Quote:Original post by l0calh05t
i assume you'd have to make the same calculations you'd usually do in the vertex shader in the pixel shader.


I tried that no luck? Well it still looks like per vertex. The only calculations done in the vertex shader are lerp of colors and determining the factor which is
factor = (dot(normal, float3(0, -1.0)) + 1.0) / 2.0;

Lightmap?
You almost had it by yourself... just a little dtail was missing.

factor = (dot(normalize(normal), float3(0, -1.0, 0)) + 1.0) / 2.0;


you can optimize that to :
factor = normalize(normal).y * -0.5 + 0.5;

which will be compiled as a MAD (multiply add) and will eat up way less instructions.

If you don't normalize per pixel your y component is linearly interpolated... which will give you the same result than per vertex.

in response to anonymous: No...

I hope this helps,
Phil
Quote:Original post by PixelPhil
You almost had it by yourself... just a little dtail was missing.

factor = (dot(normalize(normal), float3(0, -1.0, 0)) + 1.0) / 2.0;


you can optimize that to :
factor = normalize(normal).y * -0.5 + 0.5;

which will be compiled as a MAD (multiply add) and will eat up way less instructions.

If you don't normalize per pixel your y component is linearly interpolated... which will give you the same result than per vertex.

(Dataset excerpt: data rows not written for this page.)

Calculations on cubic Ti3AlN in Pm-3m with r²SCAN yield an E_form of -1.05 eV/atom.
With r²SCAN, we obtain for tetragonal CoPt4Ni3 in P4mm (remark: doubtful: it includes the strain energy of another functional's geometry) an E_form of -0.07 eV/atom.
With PET-MAD-S 1.6 (machine-learned potential), we obtain for trigonal MoZr2N3 in P-3m1 an E_form of -1.39 eV/atom.
With GGA-PBE, we obtain for tetragonal YCuAs2 in P4/nmm an E_form of -0.83 eV/atom.
With WC, we obtain for monoclinic IrNi3Ge4 in P2_1/m (remark: doubtful: it includes the strain energy of another functional's geometry) an E_form of -0.36 eV/atom.
Calculations on cubic KLaHf2O6 in Fm-3m with PW91 (remark: doubtful: it includes the strain energy of another functional's geometry) yield an E_form of -3.19 eV/atom.
Calculations on tetragonal CoCuAl in I4mm with PET-OMat-S (machine-learned potential) yield an E_form of -0.21 eV/atom.
With GGA-PBE, we obtain for rhombohedral ZnSnBi2 in R3m an E_form of 0.13 eV/atom.
Calculations on trigonal Ni3Ag2Cu3Pd4 in P3m1 with vdW-DF-C09 (remark: doubtful: it includes the strain energy of another functional's geometry) yield an E_form of 0.07 eV/atom.
With GGA-PBE, we obtain for InGa2AlO6 in R3 an E_form of -2.02 eV/atom.
With RPBE, we obtain for Sb2Sr2CaCu2O8 in I4/mmm (remark: doubtful: it includes the strain energy of another functional's geometry) an E_form of -1.46 eV/atom.
Calculations on trigonal Pd3AgCuIn in P3m1 with GGA-PBE (remark: doubtful: it includes the strain energy of another functional's geometry) yield an E_form of -0.24 eV/atom.
Calculations on orthorhombic AuCuSn2 in Pmma with PBE+rVV10L (remark: doubtful: it includes the strain energy of another functional's geometry) yield an E_form of -0.11 eV/atom.
With SevenNet-0 (machine-learned potential), we obtain for cubic Ge5SiN8 in F-43m an E_form of -0.13 eV/atom.
With GGA-PBE, we obtain for orthorhombic MoVC2 in Pmma an E_form of -0.11 eV/atom.
With RPBE, we obtain for NaLiTa2O6 in R3 (remark: doubtful: it includes the strain energy of another functional's geometry) an E_form of -2.52 eV/atom.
Calculated properties

When B on Si's site next to P on Si's site in beta-Si3N4 [P63/m] (charge -1, spin 1/2, about C1 symmetry, nucleus: N with 1 P at 1.71 Å and 2 Si at 1.74 to 1.75 Å, 1.71 Å from the atom with the most spin) is calculated with r2SCAN on HSE06 geometries (remark: this charge is never the stable one; in a test radical the isotropic part was over 25% off the all-electron value), the isotropic ¹⁴N hyperfine coupling a is 50.3 MHz and the axial ¹⁴N hyperfine coupling b (A∥ = a + 2b) is 2.10 MHz. When a $\mathrm{Ga_{N}}$ center in wurtzite gallium mononitride [P6$_3$mc, hexagonal] (charge 0, spin 1, about C3v symmetry, nucleus: N with 4 Ga at 1.92 to 1.97 Å, 3.39 Å from the atom with the most spin, mean of 3 alike) is calculated with DD-PBE0 on HSE06 geometries, the isotropic ¹⁴N hyperfine coupling a is 3.01 MHz, the axial ¹⁴N hyperfine coupling b (A∥ = a + 2b) is 0.94 MHz and the net spin on the atom (in its Voronoi cell) is 0.033 electrons.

in response to anonymous: No...

I hope this helps,
Phil



Thanks for the reply. So I need to move the factor amount into the fragment shader then? So the only thing I will be doing in the vertex shader is transforming the position and texture coordinates?
yes, otherwise you'd only be linearly interpolating which would be the same as doing it per vertex (just slower)
yeah, just output the normal in world space in your vertex shader. And perform that computation per fragment.

Digression...
You might also want to normalize your normal with a normalization cubemap (which is faster on older hardware) but there is a huge religious debate about that.